Moving-image, 05:46.

Father, don’t you see I’m burning? (2022)
Father, don’t you see I’m burning? (2022)
Father, don’t you see I’m burning? Installation view, Barbican Conservatory. Photography by George Torode.

A father had been watching beside his child’s sick-bed for days and nights on end. After the child had died, he went into the next room to lie down, but left the door open so that he could see from his bedroom into the room in which his child’s body was laid out, with tall candles standing round it. An old man had been engaged to keep watch over it, and sat beside the body murmuring prayers. After a few hours’ sleep, the father had a dream that his child was standing beside his bed, caught him by the arm and whispered to him reproachfully: ‘Father, don’t you see I’m burning?’ He woke up, noticed a bright glare of light from the next room, hurried into it and found that the old watchman had dropped off to sleep and that the wrappings and one of the arms of his beloved child’s dead body had been burned by a lighted candle that had fallen on them.” – Freud, The Interpretation of Dreams

Father, don’t you see I’m burning? is a moving-image work combining sound, recorded and archival footage exploring the possibility of creating new meaning following destruction.
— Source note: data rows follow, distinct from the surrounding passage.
According to DFT-PBEsol, the barium rhodium oxide Ba3RhO6 [C2/m] (remark: not the ground state) has a frequency of the lowest Γ-point optical mode (negative values denote imaginary frequencies) of 69.69 cm⁻¹.
According to TPSS, NbCoMo4 [Cmm2] has a DOS near E_F (about ±0.2 eV) of 0.769 states/eV per atom.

With r2SCAN+U, we obtain for Mg3VO4 (P2/c, #13) a modulus of rigidity (G) of 127 GPa and a modulus of elasticity of 306 GPa.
RbLaSeS in R3m (at 600 K) was studied in r2SCAN+rVV10, where its κ_lat equals 1.4 W/m·K, its lattice thermal conductivity without isotope scattering equals 1.4 W/m·K, its lattice thermal conductivity including grain-boundary scattering (100 nm grains) equals 1.2 W/m·K, its lattice thermal diffusivity α_L equals 1.1 mm²/s, its C_V per unit volume equals 1.28 MJ/(m³ K) and its heat-capacity-weighted phonon–phonon linewidth in per cent of frequency equals 3.6.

{"compound": "Ag3Cu3Sn2", "space_group": "Amm2", "system": "+1% biaxial strain in the (010) plane", "method": "DFT (PBE)", "atomic volume [Å³/atom]": 17.3}
{"compound": "NiAuSn₈", "space_group": "C222", "system": "under biaxial strain of +1.2% in the (100) plane", "method": "DFT (PBE)", "density of states within about 0.2 eV of the Fermi energy [states/eV per atom]": 0.398}
{"compound": "LuY", "space_group": "R-3m", "method": "SevenNet-l3i5 (machine-learned potential)", "atomic volume [Å³/atom]": 30.8}
{"compound": "TaNbCN", "space_group": "Pm", "method": "PW91", "density of states within about 0.2 eV of the Fermi energy [states/eV per atom]": 0.555}
{"compound": "HfTi4S3Se7", "space_group": "P3m1", "method": "r2SCAN meta-GGA", "density of states within about 0.4 eV of the Fermi energy [states/eV per atom]": 0.190}
{"compound": "CsZnAs3O6", "space_group": "R3", "method": "DFT (PBEsol)", "E_f [eV/atom]": -1.30}
{"compound": "K₅TeCl₃", "space_group": "P-62m", "method": "HSE06 hybrid DFT", "theoretical minimum vertical band gap [eV]": 1.272}
{"compound": "TiO₂", "space_group": "P3₁21", "system": "[1-100] axis strained uniaxially by +0.8%", "method": "DFT-LDA", "theoretical band-gap energy [eV]": 3.36, "experimental value": "unstrained TiO2 (phase not stated): band gap = 3.0 eV (bulk)"}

Compound; Space group; System; Theory; Result
monoclinic C38H22; P21/c, No. 14; at 2 GPa; TASK; hole eff. mass (directional harmonic avg.) 2.518 m0
rhombohedral HI2Sc; R3m, No. 160; +3% shear strain between [1-100] and [0001]; DFT-LDA; "hole eff. mass (directional harmonic avg.) 1.151 m0; E_strain 0.571 meV per atom; shear stress component 0.290 GPa"
tetragonal CBr4 (carbon tetrabromide); I-42m, No. 121; at 2 GPa; rVV10; hole eff. mass (directional harmonic avg.) 1.031 m0
monoclinic Mo3SSe5; Cm, No. 8; -; rev-vdW-DF2; hole eff. mass (directional harmonic avg.) 0.944 m0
First-principles data

Zn₃BiI₃ (Pm, monoclinic) | PET-OMAD-S (machine-learned potential) | formation energy from the elements: -0.37 eV/atom
WVN (P3m1, trigonal) | DFT-PBEsol | formation energy from the elements: -0.57 eV/atom
ZnCu₃O₄ (Pmm2, orthorhombic) | rVV10 (remark: doubtful; without LO-TO splitting) | highest Γ-point phonon frequency: 527 cm-1
Al₂Si₂SO₅ (Cm, monoclinic) | DFT-HSE06 | formation energy from the elements: -2.41 eV/atom
LaScIn₂O₆ (R3̄, rhombohedral), keeping the LaAlIn₂O₆ lattice | optPBE-vdW (remark: without LO-TO splitting) | highest Γ-point phonon frequency: 642 cm-1
LiCu₂VSe₄ (P4̄2m, tetragonal) | HISS+SOC (remark: doubtful) | mh* (harmonic average over directions): 0.622 m0
wurtz-stannite MgCu₂SiSe₄, uniaxial [010] strain of +1.2% | DFT-PBEsol | lowest optical-branch frequency at the BZ center (negative for an imaginary mode): 40.91 cm-1
CdHg3Te4 (R3m), at 0.5 GPa | Stillinger-Weber (force field) | average volume per atom: 33.4 Å³/atom
Y₂ScInN₄ (P4mm, tetragonal), (001)-plane biaxial strain: +1% | SCAN0 | calculated band gap Eg: 2.48 eV
GaNbO₄ (I4̄, tetragonal), uniaxial [110] strain of +1% | DFT-PBEsol | lattice parameter along the a axis: 5.981 Å | unit-cell parameter c: 8.396 Å | ρ: 2.506 g cm⁻³ | mean nearest-neighbor separation: 1.823 Å | shortest O nearest-neighbour distance: 1.822 Å | distance from O to its farthest first-shell neighbor: 1.832 Å
Cs₂MoCl₅ (P4/mmm, tetragonal) | DFT-HSE06 (remark: not the ground state) | net magnetic moment μ: 0.38 μB per atom
In3GaTe4 (Cmcm) | SevenNet-0 (machine-learned potential) | formation energy from the elements: -0.32 eV/atom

Simulation summary

Na2Ti2O5 (C2/m) by hybrid DFT (HSE06) → computed electronic band gap 5.09 eV
SrIn2P2 (strontium indium phosphide) (P63/mmc, hexagonal) by DD-r²SCANH with spin-orbit coupling → computed electronic band gap 1.14 eV
chalcopyrite MgSiAs2 by DD-r²SCANH with spin-orbit coupling → computed electronic band gap 1.96 eV [expt.: optical gap = 1.83 eV (at an unstated temperature)]
Bi4GeTe7 (P-3m1, trigonal) by hybrid DFT (HSE06) (remark: without spin-orbit coupling) → computed electronic band gap 1.01 eV [expt.: band gap = 0.22 eV (0 K)]
Cu2Te (copper telluride) (C2/m, monoclinic) by hybrid DFT (HSE06) → computed electronic band gap 0.00 eV [expt.: Cu2Te (phase not stated): optical gap = 1.08 eV]
Rb2PdTe2 (rubidium palladium telluride) (Immm, orthorhombic) by G0W0 with spin-orbit coupling → computed electronic band gap 1.52 eV
Ca2TiO4 (calcium titanium oxide) (P4122, tetragonal) by hybrid DFT (HSE06) → computed electronic band gap 4.93 eV
HgZnSi2P4 (I-4, tetragonal) by hybrid DFT (HSE06) → computed electronic band gap 2.22 eV
Sr5Ag2O8 (strontium silver oxide) (I4/mmm, tetragonal) by DFT (r2SCAN) → computed electronic band gap 1.17 eV
Hf2ZnAl3 (R-3m) by DFT (r2SCAN) → computed electronic band gap 0.00 eV
InAlSeS2 (Cmc21, orthorhombic) by hybrid DFT (HSE06) → computed electronic band gap 2.59 eV
La6WO12 (lanthanum tungsten oxide) (R-3, rhombohedral) by r²SCANh → computed electronic band gap 4.44 eV
BaCa2MgSi2O8 (P-3) by DD-RSH-CAM with spin-orbit coupling → computed electronic band gap 8.80 eV
In3GaP4 (indium gallium phosphide) (P-43m, cubic) by DD-RSH-CAM with spin-orbit coupling → computed electronic band gap 1.58 eV [expt.: In0.75Ga0.25P (P63mc): band gap = 1.6 eV (nanostructure, 10 K, photoluminescence assigned to band-to-band emission)]
antiperovskite Ca3BiN (Pm-3m, cubic) by G0W0 with spin-orbit coupling → computed electronic band gap 1.07 eV
CuAl5S8 (F-43m) by DD-r²SCANH with spin-orbit coupling → computed electronic band gap 2.83 eV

DFT results

| formula | symmetry | experimental value | theory | remark | result |
|---|---|---|---|---|---|
| InAlGaN3 | Cc | - | PBEsol | - | orientationally averaged electronic relative permittivity ε$_{r}$,∞ 6.034; orientationally averaged refractive index in the long-wavelength limit 2.456 |
| CsTlO | P$\bar{1}$, no. 2 | - | PBEsol | - | orientationally averaged electronic relative permittivity ε$_{r}$,∞ 5.256; orientationally averaged refractive index in the long-wavelength limit 2.293 |
| LaScO$_{3}$ | R$\bar{3}$c, no. 167 | LaScO3 (Pnma): refractive index = 2.15 (film, ellipsometry at 400 nm) | PBEsol | - | orientationally averaged electronic relative permittivity ε$_{r}$,∞ 5.116; orientationally averaged refractive index in the long-wavelength limit 2.262; birefringence (n$_{e}$ − n$_{o}$) -0.112 |
| YLu3O6 | Cm | - | r²SCAN | - | orientationally averaged electronic relative permittivity ε$_{r}$,∞ 4.197; orientationally averaged refractive index in the long-wavelength limit 2.049 |
| Li$_{8}$S$_{3}$O | Pm$\bar{3}$m, no. 221 | - | r²SCAN | - | orientationally averaged electronic relative permittivity ε$_{r}$,∞ 3.533 |
| SnSiGe$_{2}$O$_{8}$ | P2, no. 3 | - | PBEsol | - | orientationally averaged electronic relative permittivity ε$_{r}$,∞ 4.361; orientationally averaged refractive index in the long-wavelength limit 2.088 |
| ZnSiN$_{2}$ | P3m1, no. 156 | - | PBE | doubtful | orientationally averaged electronic relative permittivity ε$_{r}$,∞ 6.111 |
| TaNbO$_{5}$ | Cm, no. 8 | - | PBE | - | orientationally averaged electronic relative permittivity ε$_{r}$,∞ 3.975; orientationally averaged refractive index in the long-wavelength limit 1.994 |
| cubic perovskite KMgF$_{3}$ | - | electronic permittivity = 1.85 (single crystal, infrared reflectivity at room temperature), refractive index = 1.404 (at 632.8 nm) | PBE | - | orientationally averaged electronic relative permittivity ε$_{r}$,∞ 2.050; orientationally averaged refractive index in the long-wavelength limit 1.432; birefringence (n$_{e}$ − n$_{o}$) 0.000 |
| BaSr$_{3}$Te$_{4}$ | Pm$\bar{3}$m, no. 221 | - | PBEsol | - | orientationally averaged electronic relative permittivity ε$_{r}$,∞ 6.295; orientationally averaged refractive index in the long-wavelength limit 2.509; birefringence (n$_{e}$ − n$_{o}$) 0.000 |
| HfS$_{3}$ | P2$_{1}$/m, no. 11 | - | PBE+D3(BJ) | doubtful | orientationally averaged electronic relative permittivity ε$_{r}$,∞ 7.764; orientationally averaged refractive index in the long-wavelength limit 2.787 |
| HfZrO$_{4}$ | Pban, no. 50 | - | PBEsol | - | orientationally averaged electronic relative permittivity ε$_{r}$,∞ 5.367; orientationally averaged refractive index in the long-wavelength limit 2.317 |
| Al4AsP3 | P-43m | - | PBE | doubtful | orientationally averaged electronic relative permittivity ε$_{r}$,∞ 8.421; orientationally averaged refractive index in the long-wavelength limit 2.902 |
| Sc$_{3}$In$_{2}$N$_{5}$ | Immm, no. 71 | - | PBE | doubtful | orientationally averaged electronic relative permittivity ε$_{r}$,∞ 9.611; orientationally averaged refractive index in the long-wavelength limit 3.100 |
| CsKB$_{6}$H$_{6}$ | F$\bar{4}$3m, no. 216 | - | PBEsol | - | orientationally averaged electronic relative permittivity ε$_{r}$,∞ 2.898; orientationally averaged refractive index in the long-wavelength limit 1.702; birefringence (n$_{e}$ − n$_{o}$) 0.000 |
| ZnRh2O4 | Fd-3m | - | PBEsol | doubtful | orientationally averaged electronic relative permittivity ε$_{r}$,∞ 9.007; orientationally averaged refractive index in the long-wavelength limit 3.001 |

At the PBE level, an ultrathin sheet of Bi2Sb4Se6Te3 (biaxial in-plane strain ε = -2.4%) shows a conduction band minimum below the vacuum level of 4.51 eV.
According to MS2, a sheet of Ge4Te3S has a conduction band minimum below the vacuum level of 3.48 eV.
According to r²SCAN+rVV10, an ultrathin sheet of Sn3S4Se2 (remark: doubtful) has a conduction band minimum below the vacuum level of 5.07 eV.
According to PBE, an ultrathin sheet of ordered W0.5Mo0.5Se0.5STe0.5 (uniaxial strain ε_xx = -0.8%, x ∥ shortest lattice vector) (remark: doubtful) has a conduction band minimum below the vacuum level of 4.37 eV.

Drawing on the work of artists working in the postwar period, different processes are used to create corporeal textures that erode and distort the formal archival elements. This work is informed by psychoanalysis, a process whereby, through finding new ways to articulate the traumatic past, one creates new possibilities of being in the future.

This work was commissioned by the Barbican, for Age of Many Posts, an exhibition and public programme curated by Abbas Zahedi in tandem with the Barbican Art Gallery’s Postwar Modern exhibition.